The stabilizer for n-qubit symmetric states**Project partially supported by the National Key Research and Development Program of China (Grant No. 2016YFB1000902), the National Natural Science Foundation of China (Grant Nos. 61232015 and 61621003), the Knowledge Innovation Program of the Chinese Academy of Sciences (CAS), and Institute of Computing Technology of CAS.

Abstract

The stabilizer group for an n-qubit state |ϕ⟩ is the set of all invertible local operators (ILO) g = g1 ⊗ g2 ⊗ ⋯ ⊗ gn, such that |ϕ⟩ = g|ϕ⟩. Recently, Gour et al. [Gour G, Kraus B and Wallach N R 2017 J. Math. Phys. 58 092204] presented that almost all n-qubit states |ψ⟩ own a trivial stabilizer group when n ≥ 5. In this article, we consider the case when the stabilizer group of an n-qubit symmetric pure state |ψ⟩ is trivial.
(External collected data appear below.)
Learned estimates of DFT results for known or invented materials (not first-principles results):

With ML-r2SCAN with HSE06's shift, we obtain for amorphous La53Mg47 oxide (remark: a learned potential made the glass; this method failed a lab check) an estimated optical gap E_opt from Tauc extrapolation of 4.93 eV.
With ML-r2SCAN+U, we obtain for Sr3SbRuO6 (P2_1/c) a mh of 4.4 m0.
Calculations on Br on S's site in FeGa2Se3S (P1) with ML-hybrid DFT (HSE06) (remark: further charges may be stable) yield a transition level ε(+1/0) measured from the VBM of 1.69 eV.
With an ML model of the study of a defect (r2SCAN+rVV10, against HSE06's band edges), we obtain for H in an interstitial position (H(i)) in titanium disulphide (TiS2) (R-3m) (remark: further charges may be stable) a formation energy of the defect with the Fermi level at mid-gap, under growth conditions that favour it of 0.76 eV.
With ML-DFT (r2SCAN), we obtain for a LaTe/ZnS(110) Schottky junction an interface energy E_int of -0.60 J/m2.
With ML-DFT (r2SCAN), we obtain for Na3Zn2CdAs3 (P21/c) (remark: without LO-TO splitting) a highest-frequency Γ mode without LO–TO splitting of 236 cm⁻¹.
With ML-r2SCAN+rVV10, we obtain for TlIH (P-3) an estimated bandgap energy of 2.50 eV.
With ML-DFT (r2SCAN), we obtain for CrMnB (Fddd) a shear modulus of 190 GPa.
With ML-DFT (r2SCAN), we obtain for YAg6SBrCl6 (P-1) a heat of formation of -1.01 eV atom⁻¹.
With ML-DFT (r2SCAN), we obtain for the (0001) surface of Y8VIn2Ag4Ru3 (P6_3/mmc) a surface energy σ of 1.21 J/m2.
Calculations on a dilute Ru solute in elemental bismuth (Bi) (R-3m) with ML-r2SCAN+rVV10 yield a solution energy E_sol (elemental solute reference) of 2.42 eV.
With ML-DFT (r2SCAN), we obtain for CuMn17As3 (Pm) a bulk modulus of 70 GPa.
With ML-DFT (r2SCAN), we obtain for amorphous Ta0.27Cu0.22B0.51 (remark: a learned potential made the glass) an energy of formation from the elements of -0.17 eV atom⁻¹.
With ML-r2SCAN+rVV10, we obtain for the (100) surface of Ti2Se5 (C2/m) a surface energy σ of 0.20 J/m2.
Calculations on a neutral missing S atom (v(S)) in BaAg2S2 (P-3m1) (μ_S at the S-rich limit) with ML-r2SCAN+rVV10 yield a ΔEf of 2.65 eV.
Calculations on Ag2PbF8 (C2/m) with ML-DFT (r2SCAN) (remark: without LO-TO splitting) yield a highest-frequency Γ mode without LO–TO splitting of 526 cm⁻¹.
Calculations on amorphous Ga0.09As0.2Te0.18S0.53 with an ML model of a learned potential yield a mass per unit volume of 3.68 g/cm^3.
Calculations on Cs2VBr6 (C2/m) with ML-r2SCAN+U+rVV10 yield a mh of 2.32 m0.
With ML-r2SCAN+rVV10, we obtain for amorphous Si0.76Hf0.19Al0.05O1.98 (remark: a learned potential made the glass) a density (d) of 3.37 g/cm^3.
Calculations on the interface between AgMg(110) and ReB2(11−20) with ML-r2SCAN+rVV10 (remark: this method failed a lab check) yield a W_sep of 3.07 J/m2.
Calculations on Y3InO6 (Ibca) with ML-hybrid DFT (HSE06) yield an electronic part of the relative permittivity (εel) of 3.65.
With ML-r2SCAN+rVV10, we obtain for a neutral missing Na atom (v(Na)) in Na6S5 (C2/m) (μ_Na at the Na-rich limit) a ΔEf of 2.85 eV.
With ML-r2SCAN with HSE06's shift, we obtain for amorphous Sb0.05Te0.04Se0.91 (remark: a learned potential made the glass; this method failed a lab check) an estimated optical gap E_opt from Tauc extrapolation of 1.27 eV.
Calculations on LuMgCuAs2 (P3m1) with ML-DFT (r2SCAN) yield a κL (avg., isotopically pure, 300 K, r2SCAN-BTE) of 2.09 W/m-K.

Predictions of a model fitted to DFT for materials that may not exist:

ML-r2SCAN+rVV10 gives 1L GeSe/Ta (111) an unrelaxed work of separation W_sep of 5.66 J/m².

ML-r2SCAN predicts that Zn5Ni20Ge4 (P-1) has a bulk modulus B0 of 189 GPa.

ML-r2SCAN+rVV10 with HSE06 band edges gives a Rb2HgO2 (001) [I4/mmm]/SrHfO3 (101) [Pnma] stack, lattice match 2 a valence band discontinuity ΔEv (positive if higher in the film) of -0.64 eV.

ML-r2SCAN+rVV10 predicts that the (01-15) surface of Cr3RhTe8 (R-3m) has an electron work function of 5.09 eV.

FeNi$_{3}$ (100) (Pm$\bar{3}$m)/InN (10$\bar{1}$0) (P6$_{3}$mc) stack / ML-r2SCAN+rVV10 (remark: this method failed a lab check) / interface separation energy: 2.87 J/m2
I-42d CuAlS2(101) on F-43m InAs(110) / ML-r2SCAN+rVV10 (remark: this method failed a lab check) / interface separation energy: 0.61 J/m2
Nb$_{2}$B$_{3}$ (010) (Cmcm)/TiO$_{2}$ (100) (P4$_{2}$/mnm) stack / ML-r2SCAN+rVV10 (remark: this method failed a lab check) / interface separation energy: 2.30 J/m2
Ru$_{2}$Si (010) (Pnma)/HfSe$_{2}$ (0001) (P$\bar{3}$m1) stack / ML-r2SCAN+rVV10 (remark: this method failed a lab check) / interface separation energy: 0.87 J/m2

## Ba8Co2Au [No. 12]
ML-r²SCAN+rVV10 results
cohesive energy: 2.86 eV/atom

## SiSc2Au3 [No. 164]
ML-r2SCAN results
cohesive energy: 4.50 eV/atom

## Y4InCBi [No. 63]
ML-r2SCAN results
cohesive energy: 4.87 eV/atom

## Zn2Be7S8 [No. 75]
ML-r2SCAN results
cohesive energy: 4.13 eV/atom

## Sc3Ru2Ag4 [No. 12]
ML-r2SCAN results
cohesive energy: 4.25 eV/atom

## Sr3O2Se [No. 156]
ML-r²SCAN+rVV10 results
cohesive energy: 5.05 eV/atom

## Mg3MoN4 [No. 42]
ML-r2SCAN results
cohesive energy: 4.63 eV/atom

## Sr2Sc3Zn15Ga20 [P4/mmm]
ML-r2SCAN results
cohesive energy: 2.58 eV/atom

## K2AsPH6O6F2 [No. 186]
ML-r2SCAN results
cohesive energy: 3.95 eV/atom

## Mg2ZrPd [No. 216]
ML-r2SCAN results
cohesive energy: 3.65 eV/atom

## Y2VPd3 [No. 69]
ML-r2SCAN results
cohesive energy: 4.87 eV/atom

## HfFe2Ni [No. 123]
ML-r2SCAN results
cohesive energy: 5.18 eV/atom

## La2Sc2Ge2O [No. 139]
ML-r2SCAN results
cohesive energy: 5.43 eV/atom

## Ti6NbZnPd4 [No. 123]
ML-r2SCAN results
cohesive energy: 4.76 eV/atom

## Cd5Ni10Se12S3 [No. 160]
ML-r²SCAN+rVV10 results
cohesive energy: 3.66 eV/atom

## NaSrRu2 [Amm2]
ML-r2SCAN results
cohesive energy: 3.60 eV/atom

## OsZn8Ge7As12Se4 [P1]
ML-r2SCAN results
cohesive energy: 3.11 eV/atom

## ScCrC2 [No. 194]
ML-r2SCAN results
cohesive energy: 6.07 eV/atom

## YScAl6In2 [No. 25]
ML-r2SCAN results
cohesive energy: 3.75 eV/atom

## Mn2Pd7Zn3 [No. 69]
ML-r2SCAN results
cohesive energy: 3.80 eV/atom

## Sc2SiGaC [No. 123]
ML-r2SCAN results
cohesive energy: 5.21 eV/atom

## RbAuCl6 [No. 2]
ML-r²SCAN+rVV10 results
cohesive energy: 2.52 eV/atom

## La6Ir3O [No. 36]
ML-r2SCAN results
cohesive energy: 5.92 eV/atom

## K2InGaPdO6 [C2/m]
ML-r2SCAN results
cohesive energy: 4.12 eV/atom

Estimates from a network trained on simulations for possibly hypothetical materials (not simulated directly).

Q: What does ML-r2SCAN+rVV10 give for the Pm-3m Ba3SnO(100)/C2/m CuAl(001) interface?
A: The contact potential is -1.58 eV.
crystal, space group, case, functional, remark, result
HfGa2 contact to CdS (0001), -, -, ML-r²SCAN with HSE06 band edges, this method failed a lab check, E_c − E_F at the interface -0.29 eV
ordered Sn0.75Ge0.25S2, I4/mcm, -, ML-r²SCAN+rVV10, -, m_h* 1.28 mₑ
Ca4CoO6(11-20) surface, R-3c, from the bulk band edges, ML-HSE06 hybrid DFT, -, IP 5.07 eV
Sc7Ir3, P63mc, -, ML-r2SCAN meta-GGA, -, heat of formation -0.76 eV atom⁻¹
Na2VF6, Immm, -, ML-r²SCAN+U+rVV10, -, m_h* 14.4 mₑ
PdAg5, Cm, -, ML-r2SCAN meta-GGA, -, heat of formation -0.03 eV atom⁻¹
Ba2CaAl2P4(1 1 2) surface, C2/m, from the bulk band edges, ML-HSE06 hybrid DFT, -, IP 4.05 eV
"hexagonal BN (0001) deposited on α-GaF3 (01-12), fit 2", -, -, ML-r²SCAN+rVV10 with HSE06 band edges, -, valence band lineup (BN measured from GaF3) 5.93 eV
Si channel with an amorphous Hf0.9Ca0.1O1.9 dielectric, -, -, ML-r²SCAN with hybrid band edges, a learned potential made the glass; this method failed a lab check, electron injection barrier 1.61 eV
Sc2MoO6, P42/mnm, "neutral O vacancy, O-rich", ML-r2SCAN meta-GGA, -, formation enthalpy 4.45 eV
TbHCl2, R3m, -, ML-r²SCAN+rVV10, -, electron effective mass m* 1.40 mₑ
SrMg5Bi4, P-3m1, -, ML-HSE06 hybrid DFT, -, predicted energy gap 0.53 eV
Sb (0001)/C-ended Ti3AlC (001) stack, -, -, ML-r²SCAN+rVV10, this method failed a lab check, work of separation 1.24 J m-2
film of body-centered cubic Mo (110) on tetragonal ThOS (001), -, -, ML-r²SCAN+rVV10 with HSE06 band edges, this method failed a lab check, E_c − E_F at the interface -0.23 eV
Sc2TiAl7Fe5Co, I222, -, ML-r2SCAN meta-GGA, -, heat of formation -0.33 eV atom⁻¹
18.8Ta2O5·38.8SiO2·36.2ZrO2·6.3Nb2O5 glass, -, -, ML-r²SCAN+rVV10, a learned potential made the glass, tensile modulus 84 GPa
V5Ag2Pt70Rh3, P4/mmm, -, ML-r2SCAN meta-GGA, -, modulus of rigidity (G) 76 GPa
Tm(BrO3)3(1 0 0) surface, P21/c, from the bulk band edges, ML-HSE06 hybrid DFT, 4f levels left out, IP 8.94 eV
Ca0.47Si0.35Al0.18O0.86N0.386 glass, -, -, ML-r²SCAN+rVV10, a learned potential made the glass, formation energy -2.63 eV atom⁻¹
ordered HgTe0.5Se0.5(11-20) surface, R3m, -, ML-r²SCAN+rVV10, -, surface energy σ 0.26 J m-2
"crystalline MoNb gate on amorphous Al2O3, interfacial oxygen 4.5 nm⁻²", -, -, ML-r2SCAN meta-GGA, a learned potential made the glass, unrelaxed work of separation 2.03 J m-2
bilayer CoC2N2S2, -, -, ML-r²SCAN+rVV10, this method failed a lab check, work of separation 0.219 J m-2
82.4SiO2·10.6La2O3·7.1Al2O3 glass, -, -, ML-r2SCAN meta-GGA, a learned potential made the glass, formation energy -3.09 eV atom⁻¹
Ba2Pd6AsP, R-3m, -, ML-r2SCAN meta-GGA, -, modulus of rigidity (G) 26.0 GPa
HfMo2 contact to ZnSe (001), -, -, ML-r2SCAN meta-GGA, -, energy per unit interface area 0.48 J m-2
Cu6PdIn2, C2/c, -, ML-r2SCAN meta-GGA, -, plasma frequency ω_p 6.57 eV
CoAl contact to InGaAs2 (001), -, -, ML-r2SCAN meta-GGA, -, energy per unit interface area 1.38 J m-2
Mg14AgAl, P4/mmm, -, "ML-r²SCAN, quasi-harmonic to first order", -, α_V/3 at 300 K (r2SCAN) 20.1 ×10⁻⁶ K⁻¹
BaPb4Se5(1 1 0) surface, P4/nmm, -, ML-r²SCAN+rVV10, -, surface energy σ 0.37 J m-2
Ta (110)/Na2O (111) stack, -, -, ML-r²SCAN+rVV10 with HSE06 band edges, -, E_c − E_F at the interface 2.33 eV
Cr6Ni3GeN6, I-42m, -, ML-r2SCAN meta-GGA, -, α_V/3 at 300 K 7.8 ×10⁻⁶ K⁻¹
Na2SrCeTe4, P2/m, -, ML-HSE06 hybrid DFT, -, predicted energy gap 1.16 eV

compound  method  remark  result
C49-TiSi2 on α-Ga2O3(0001)  ML-r2SCAN with HSE06 band edges  this method failed a lab check  n-type barrier height 0.2 eV
amorphous Fe₀.₅₇B₀.₂₆P₀.₁₇  ML-r2SCAN  a learned potential made the glass  density (d) 6.5 g/cc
Predictions of a model fitted to DFT (not simulated directly)

We ran ML-DFT-r2SCAN on ordered CuSe0.5S1.5 (Cc) and found that its G is 26.2 GPa.
When monolayer PtTe2 on TaC(100) is calculated with ML-r²SCAN+rVV10 with HSE06 band edges (remark: this method failed a lab check), the Schottky barrier to the conduction band is 0.53 eV.
We ran ML-DFT-r2SCAN on a PdCoCaF(10-1) slab (P1) and found that its γ_surf is 0.79 J/m2.
We ran ML-r²SCAN+rVV10 on a stack of two NaZr2O4(OH) monolayers (remark: this method failed a lab check) and found that its separation work is 0.487 J/m2.
When Al2V2LiC (P63/mmc) is calculated with ML-DFT-HSE06, the predicted E_gap is 0.00 eV.
We ran ML-DFT-r2SCAN on Al3InSbAs3 (R3m) (temperature: 300) and found that its r2SCAN-BTE orientationally averaged lattice thermal conductivity at 300 K in the isotopically pure limit is 26.6 W/m·K.
When Cu6ZrY (Pmm2) is calculated with ML-DFT-r2SCAN, the intraband plasma frequency is 3.88 eV.
When Fe6Sr5O14 (Cmc21) is calculated with ML-DD-RSH-CAM with spin-orbit coupling, the predicted E_gap is 5.21 eV.
When NbRh3 on In2AsP(110) is calculated with ML-DFT-r2SCAN, the interface energy is 0.52 J/m2.
When Pm-3m K3OI(110) on Aea2 Si2CN4(100) is calculated with ML-r²SCAN+rVV10 with HSE06 band edges, the valence band offset of K3OI with respect to Si2CN4 is 3.28 eV.
When Cd2Sr4TeS3O (R3m) is calculated with ML-r²SCAN and r²SCAN+rVV10, the low-frequency dielectric constant is 12.6.
We ran ML-r²SCAN+rVV10 on the Sr-terminated SrSnO3(010)–Cr(110) interface (remark: this method failed a lab check) and found that its work of interfacial separation per unit area is 1.22 J/m2.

Predictions of a model fitted to DFT (not calculations):

the Ca(SH)2 homobilayer was studied in ML-r²SCAN+rVV10 (remark: this method failed a lab check), where its separation energy per unit area equals 0.29 J/m². the VPS3 homobilayer was studied in ML-r²SCAN+rVV10 (remark: this method failed a lab check), where its separation energy per unit area equals 0.26 J/m².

Estimates, from a fitted model

Columns: ML-estimated energy gap [eV]; ML-estimated mean atomic volume [Å³]; ML-estimated thermal conductivity [W/(m K)]; ML-estimated melting temperature [K]; ML-estimated Debye temperature [K]
Ga₄Ba₅Te₄S₇ | 2.18 29.6 0.84 1315 200
CdSiAg₂Se₃S | 2.13 24.2 0.357 1109 190
CsScTe₂O₆ (#62) | 4.00 18.07 1.20 1246 250
Na₂Se₀.₃₆S₀.₆₄O₄ | 5.51 13.06 1.59 994 400
lead barium selenide Pb₀.₉Ba₀.₁Se | 0.42 29.4 0.94 1313 170
Zn0.55S0.83Ga0.17P0.45 | 2.18 19.77 2.34 1298 330
Pr4PH6BrO10 | 5.32 12.62 1.22 1270 360
Cs2PdF4 | 3.19 23.3 1.08 905 170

First we show that the stabilizer group for an n-qubit symmetric pure state |ϕ⟩ is nontrivial when n ≤ 4. Then we present a class of n-qubit symmetric states |ϕ⟩ with a trivial stabilizer group when n ≥ 5. Finally, we propose a conjecture and prove that an n-qubit symmetric pure state owns a trivial stabilizer group when its diversity number is bigger than 5 under the conjecture we make, which confirms the main result of Gour et al. partly.